Professor George Grey (Gemma Redgrave) is a leading zoologist, an expert in animal behaviour who has been recently widowed. She says, “there were three people in my marriage… Three people and twelve legs.” That third person was Frances, and twelve legs because Frances was an octopus, an octopus who was their subject of study and lived in a big tank in the sitting room of the campus accommodation.
If you are not already an expert on octopuses, you will learn fascinating facts about them in Marek Horn’s play as it explores ideas about sentience, religion, emotional dependence, mourning and academic responsibilities as it traces the changing dynamic between her and ambitious anthropologist Harry Giscard (Ewan Miller), whom she finds in her kitchen one morning expecting to move in. He too has a research project that involves not just Frances but George too.
Octopolis is stimulatingly cerebral but lucidly written. It is set mainly in the past but with passages in the present and in a future (that singular article is significant), those times identified by projected titles. It is written in a mixture of dialogue and narrative, beautifully blended, and interspersed with lively dancing to David Bowie’s music that adds an extra dimension and reflects the role Bowie plays in the intellectual argument about mythology and religion.

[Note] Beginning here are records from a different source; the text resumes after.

crystal & theory & remark & Schottky barrier to the conduction band [eV] \\
\hline
1L ZrS$_2$ in contact with TiSe$_2$ & ML-r2SCAN+rVV10 with HSE06 band edges & this method failed a lab check & 0.48 \\
1L Bi$_2$Se$_3$ in contact with PdTe$_2$ & ML-r2SCAN+rVV10 with HSE06 band edges & this method failed a lab check & -0.56 \\
1L SnS in contact with ZrSiSe & ML-r2SCAN+rVV10 with HSE06 band edges & this method failed a lab check & 1.71 \\
monolayer α-In2Se3 (octahedral In down) on HfN(100) & ML-r2SCAN+rVV10 with HSE06 band edges & this method failed a lab check & -0.43 \\
1L MoS$_2$ in contact with Fe (110) & ML-r2SCAN+rVV10 with HSE06 band edges & this method failed a lab check & 0.76 \\
monolayer ZrS3 on TiN(100) & ML-r2SCAN+rVV10 with HSE06 band edges & this method failed a lab check & 0.15 \\
monolayer MoSSe (Se side down) on Sn(101) & ML-r2SCAN+rVV10 with HSE06 band edges & this method failed a lab check & 0.88 \\
1L GeSe in contact with Ta$_2$Se & ML-r2SCAN+rVV10 with HSE06 band edges & this method failed a lab check & 0.68 \\
1L BiOI in contact with NbS$_2$ & ML-r2SCAN+rVV10 with HSE06 band edges & this method failed a lab check & 1.31 \\
1L SnSe$_2$ in contact with RhTe$_2$ & ML-r2SCAN+rVV10 with HSE06 band edges & this method failed a lab check & 0.17 \\
monolayer HfS2 on Ir(111) & ML-r2SCAN+rVV10 with HSE06 band edges & this method failed a lab check & 0.58 \\
1L GeS in contact with HfTe$_2$ & ML-r2SCAN+rVV10 with HSE06 band edges & this method failed a lab check & 1.72 \\
monolayer phosphorene on TiS2 & ML-r2SCAN+rVV10 with HSE06 band edges & this method failed a lab check & 1.31 \\
1L BiOBr in contact with V (110) & ML-r2SCAN+rVV10 with HSE06 band edges & this method failed a lab check & -0.59 \\
1L α-In$_2$Se$_3$ (octahedral In down) in contact with 1T-TaSe$_2$ & ML-r2SCAN+rVV10 with HSE06 band edges & this method failed a lab check & -0.13 \\
1L WSi$_2$N$_4$ in contact with Zr (0001) & ML-r2SCAN+rVV10 with HSE06 band edges & this method failed a lab check & 0.41 \\
1L PbI$_2$ in contact with Zn (10$\bar{1}$0) & ML-r2SCAN+rVV10 with HSE06 band edges & this method failed a lab check & 0.01 \\
1L PtTe$_2$ in contact with HfSiS & ML-r2SCAN+rVV10 with HSE06 band edges & this method failed a lab check & 0.82 \\
1L BiOCl in contact with AuAl$_2$ (111) & ML-r2SCAN+rVV10 with HSE06 band edges & this method failed a lab check & -0.37 \\
monolayer MoSSe (S side down) on Pb(100) & ML-r2SCAN+rVV10 with HSE06 band edges & this method failed a lab check & 0.27 \\
1L α-In$_2$Se$_3$ (tetrahedral In down) in contact with Ni (100) & ML-r2SCAN+rVV10 with HSE06 band edges & this method failed a lab check & 0.23 \\
monolayer PbI2 on Y(0001) & ML-r2SCAN+rVV10 with HSE06 band edges & this method failed a lab check & 1.20 \\
1L GaS in contact with RhTe$_2$ & ML-r2SCAN+rVV10 with HSE06 band edges & this method failed a lab check & 1.34 \\
1L GaSe in contact with Fe (110) & ML-r2SCAN+rVV10 with HSE06 band edges & this method failed a lab check & 0.85 \\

Gemma Redgrave and Ewan Miller are well matched as the sparring couple, charting the change from his offensive arrival to what seems a kind of empathy and something stronger (at times this can feel like a romcom). They bring a light touch to the play’s sardonic humour, gravity where needed and an occasional exuberance.

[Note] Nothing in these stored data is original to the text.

formula & symmetry & theory & result \\
\hline
SrLaZn2Cu & No. 53 & ML-r2SCAN & permittivity at 633 nm (ε1) -10 \\
NaYHfS4 & No. 74 & ML-r²SCAN shifted to the HSE06 gap & birefringence at long wavelengths 0.09 \\
FrAtCl4 & No. 15 & ML-r²SCAN+rVV10 shifted to the HSE06 gap & birefringence at 589 nm 0.4 \\
UCr2CoIr2Au & No. 62 & ML-r2SCAN & bulk over shear modulus 2.3 \\
Y2Au3Al4Ge2 & No. 65 & ML-r2SCAN & width of hyperbolic range 0.00 eV \\
ScNi3CuC & No. 191 & ML-r2SCAN & wavelength (dip in reflectance) 484 nm \\
Sn4Te3I2 & C2/m & ML-r²SCAN shifted to the HSE06 gap+SOC & efficiency of an ideal solar cell 0.5 μm thick by direct absorption 10 % \\
FePd7Be8 & No. 214 & ML-r2SCAN & interband ε2 (5 eV) 6.2 \\
Hg2Co3O8 & No. 12 & ML-r²SCAN+U+rVV10 & magnetic moment 0.00 μB per atom \\
CeSn9Sb2H9O18 & Pmc21 & ML-r²SCAN+U shifted to the HSE06 gap & birefringence at long wavelengths 0.06 \\
ScZr3Fe & No. 62 & ML-r2SCAN & resistivity times mean free path along worst axis 38 ×10⁻¹⁶ Ω m² \\
EuW & No. 123 & ML-r2SCAN & interband ε2 (1.5 eV) 21 \\
W2HfTe4 & No. 12 & ML-r²SCAN+rVV10 & transverse sound speed 2.1 km/s \\
KBaSb3AsPt4 & P3 & ML-r2SCAN & predicted band gap with spin-orbit coupling 0.0 eV \\
AgAuI2Cl2 & No. 15 & ML-r²SCAN+rVV10 shifted to the HSE06 gap & onset of direct absorption at 1 per μm 1.5 eV \\
Cs2Se3 & No. 36 & ML-r²SCAN+rVV10 and r²SCAN & largest harvesting figure 0.5 GPa \\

According to ML-r²SCAN+rVV10, rhombohedral H4 Mo1 Rb2 S10 W1 (R-3m) (temperature: 300) has an average lattice thermal conductivity κ_L at 300 K without isotope scattering (Boltzmann transport equation, r2SCAN) of 0.6 W m-1 K-1. According to ML-r2SCAN meta-GGA, TmAgHg2SeS3 (Cm) (temperature: 300) has an average lattice thermal conductivity κ_L at 300 K without isotope scattering (Boltzmann transport equation, r2SCAN) of 0.5 W m-1 K-1. At the ML-r²SCAN+U level, triclinic F6 Fe1 Ge1 (P-1) (at 300 K) shows a lattice thermal conductivity without isotope scattering of 4 W m-1 K-1. At the ML-r2SCAN meta-GGA level, orthorhombic F7 In1 Pd2 (Pmmm) (at 300 K) shows a lattice thermal conductivity without isotope scattering of 4 W m-1 K-1.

Ed Madden’s fast-moving production puts text first. Narrative actions often are not played out physically, and this is at one with not ever seeing Frances; even when Ewan dips an arm in her tank, it is an imaginary space in front of them, though Anisha Fields's simple setting of just a tired carpet is backed by a row of screens on which Jamie Platt’s lighting provides colour changes and flurries of movement that hint at what might be going on in it.
Octopolis takes its title from the name that a diver gave a place in Australia where he found two dozen octopuses living contingently. This group wasn’t an intended community but something like humans in a flat-share. George says its discovery sparked off the Greys' research into what she calls “interspecies cultural transfer”. Her research sought to discover things about communication among and across species, but Octopolis is as much about humans as about cephalopods.